The King of the Carnival is the offspring of Old King Cole and the Goddess Terpsichore, whom, in imitation of Jove, he wooed and carried off in the form of an Irish Bull. He is, therefore, gifted with immortality by virtue of his Olympian origin on his mother's side. He was born somewhere upon the shores of the Mediterranean, about the eighth century, and, in consequence, is now, though hale and hearty, somewhat advanced in years. Upon arriving at man's estate he speedily conquered the whole of Southern Europe, which he held under dominion for a long period of time. About two centuries ago he declared war against his cousin, King Gambrinus, who at that time held all Northern Europe under sway, and after fighting that monarch desperately for a long time, was finally conquerred and driven into obscurity. During these dark days of misfortune, he sought refuge in England, where he assumed the name of Joseph Miller, familiarly known as "Old Joe Miller," and devoted himself to politics, in which he subsequently achieved some fame as the author of the Junius Letters and the founder of the London Punch. A few years since he returned to Rome, where he established a race course on the Corso, and made a desperate attempt to reclaim his dynasty. Failing in this, through the machinations of Count Cavour and Victor Emmanuel, he set sail for the United States, where he landed in 1866, and has since been living in seclusion at the South, managing the political affairs of its people. The prince of mischief-makers and jokers, he is credited with having inspired the queer movements and social relations existing in this benighted section. Only a few days have elapsed since his successful attempt at overthrowing the government of Louisiana — one of the most remarkable occurrences on record — in a cheeky point of view.

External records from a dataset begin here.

single Rh adatom on Si(100)-(2×1), with one OH and one H on each dimer, and every OH on the same side of the row, including any reaction with the surface by GGA-PBEsol (remark: the same calculation in r2SCAN+rVV10 missed its lab check; may include a change of the surface itself; an atom lies within the surface; it reacts with the surface, and a lower structure may well be missing) → binding energy against the free atom (positive if bound) 6.13 eV
single Cu adatom on α-cristobalite SiO2(101) with 4.9 Cl per nm², unreacted with the surface by r²SCAN+rVV10 (remark: this method missed its lab check) → binding energy against the free atom (positive if bound) 0.30 eV
single In adatom on a free monolayer of MoS2, with one top S in 16 missing, unreacted with the surface by HSE06+D3(BJ)//r²SCAN+rVV10 (remark: the same calculation in r2SCAN+rVV10 missed its lab check; the program warned about an electronic state) → binding energy against the free atom (positive if bound) 3.02 eV
single Ir adatom on hydroxylated α-Al2O3(0001), with 15.3 bridging OH per nm², unreacted with the surface by rev-vdW-DF2 (remark: the same calculation in r2SCAN+rVV10 missed its lab check) → binding energy against the free atom (positive if bound) 1.58 eV
a single Au adatom on bare monoclinic HfO2(-111), unreacted with the surface by HSE06+D3(BJ)//r²SCAN+rVV10 (remark: the same calculation in r2SCAN+rVV10 missed its lab check) → binding energy against the free atom (positive if bound) 1.18 eV
one Ag adatom on F/TiN(111) (θ_F = 1 ML, F on the sites of the next N layer), unreacted with the surface by RPBE (remark: the same calculation in r2SCAN+rVV10 missed its lab check; an idealized termination) → binding energy against the free atom (positive if bound) 0.02 eV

La2Ni2O5 in P42/m by r2SCAN+U -> elastic constant (C11) 228 GPa, elastic constant (C12) 109 GPa, elastic constant (C13) 82.2 GPa, elastic constant (C33) 319 GPa, elastic constant (C44) 49.1 GPa, elastic constant (C66) 71.5 GPa
orthorhombic K2Be3SiAs4 in C222 by DFT-r2SCAN -> elastic constant (C11) 80.9 GPa, elastic constant (C12) 15.0 GPa, elastic constant (C13) 52.1 GPa, elastic constant (C22) 61.2 GPa, elastic constant (C23) 14.8 GPa, elastic constant (C33) 81.0 GPa
triclinic C24H22Br6N4O2Pt in P-1 by r2SCAN+rVV10 -> elastic constant (C24) 1.0 GPa, elastic constant (C25) 0.8 GPa, elastic constant (C26) -4.9 GPa, elastic constant (C34) 1.3 GPa, elastic constant (C35) 4.4 GPa, elastic constant (C36) -1.4 GPa
tetragonal MgZr2Ir3 in P4/mmm by DFT-r2SCAN -> elastic constant (C11) 239 GPa, elastic constant (C12) 119 GPa, elastic constant (C13) 142 GPa, elastic constant (C33) 227 GPa, elastic constant (C44) 70.9 GPa, elastic constant (C66) 79.3 GPa
orthorhombic Bi4Ti3O12 in Aea2 by DFT-r2SCAN -> elastic constant (C11) 108 GPa, elastic constant (C12) 59.3 GPa, elastic constant (C13) 59.1 GPa, elastic constant (C22) 197 GPa, elastic constant (C23) 17.8 GPa, elastic constant (C33) 123 GPa
Ag2Au in Cm by DFT-r2SCAN -> elastic constant (C46) -0.1 GPa
monoclinic C20H15AuN2Sn in C2/c by r2SCAN+rVV10 -> elastic constant (C44) 5.1 GPa, elastic constant (C55) 6.5 GPa, elastic constant (C66) 3.2 GPa, elastic constant (C15) 0.8 GPa, elastic constant (C25) -2.0 GPa, elastic constant (C35) 11.6 GPa
cubic La6Bi2ON in Fm-3m by r2SCAN+rVV10 -> elastic constant (C11) 139 GPa, elastic constant (C12) 46.3 GPa, elastic constant (C44) 33.8 GPa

His Majesty, in personal appearance, is more interesting than commanding. Rather below the medium height, an erect form, surmounted with a well-set head, covered with a profusion of snow-white hair, and a long patriarchial beard, his aspect is at once venerable and imposing. His brow is wide and expansive, his eyes dark and glittering, always fixed, as it were, on a dreamy futurity. His mouth firm set and stamped with a perpetual smile. His face bronzed with the exposure of centuries, and his entire appearance and bearing are calculated to inspire the most profound awe and respect.
His Majesty has never married, giving as an excuse that this state should not be entered into until experience has sobered the liveliness of youth, and all the wild oats have been sown. We give this latter piece of information for the benefit of the ladies, who are already overwhelming his Majesty with billet-doux.
It is well to note in the latter connection that the national air or anthem of the Carnival Dynasty, for many centuries past, has been, as it is at present, "If Ever I Cease to Love."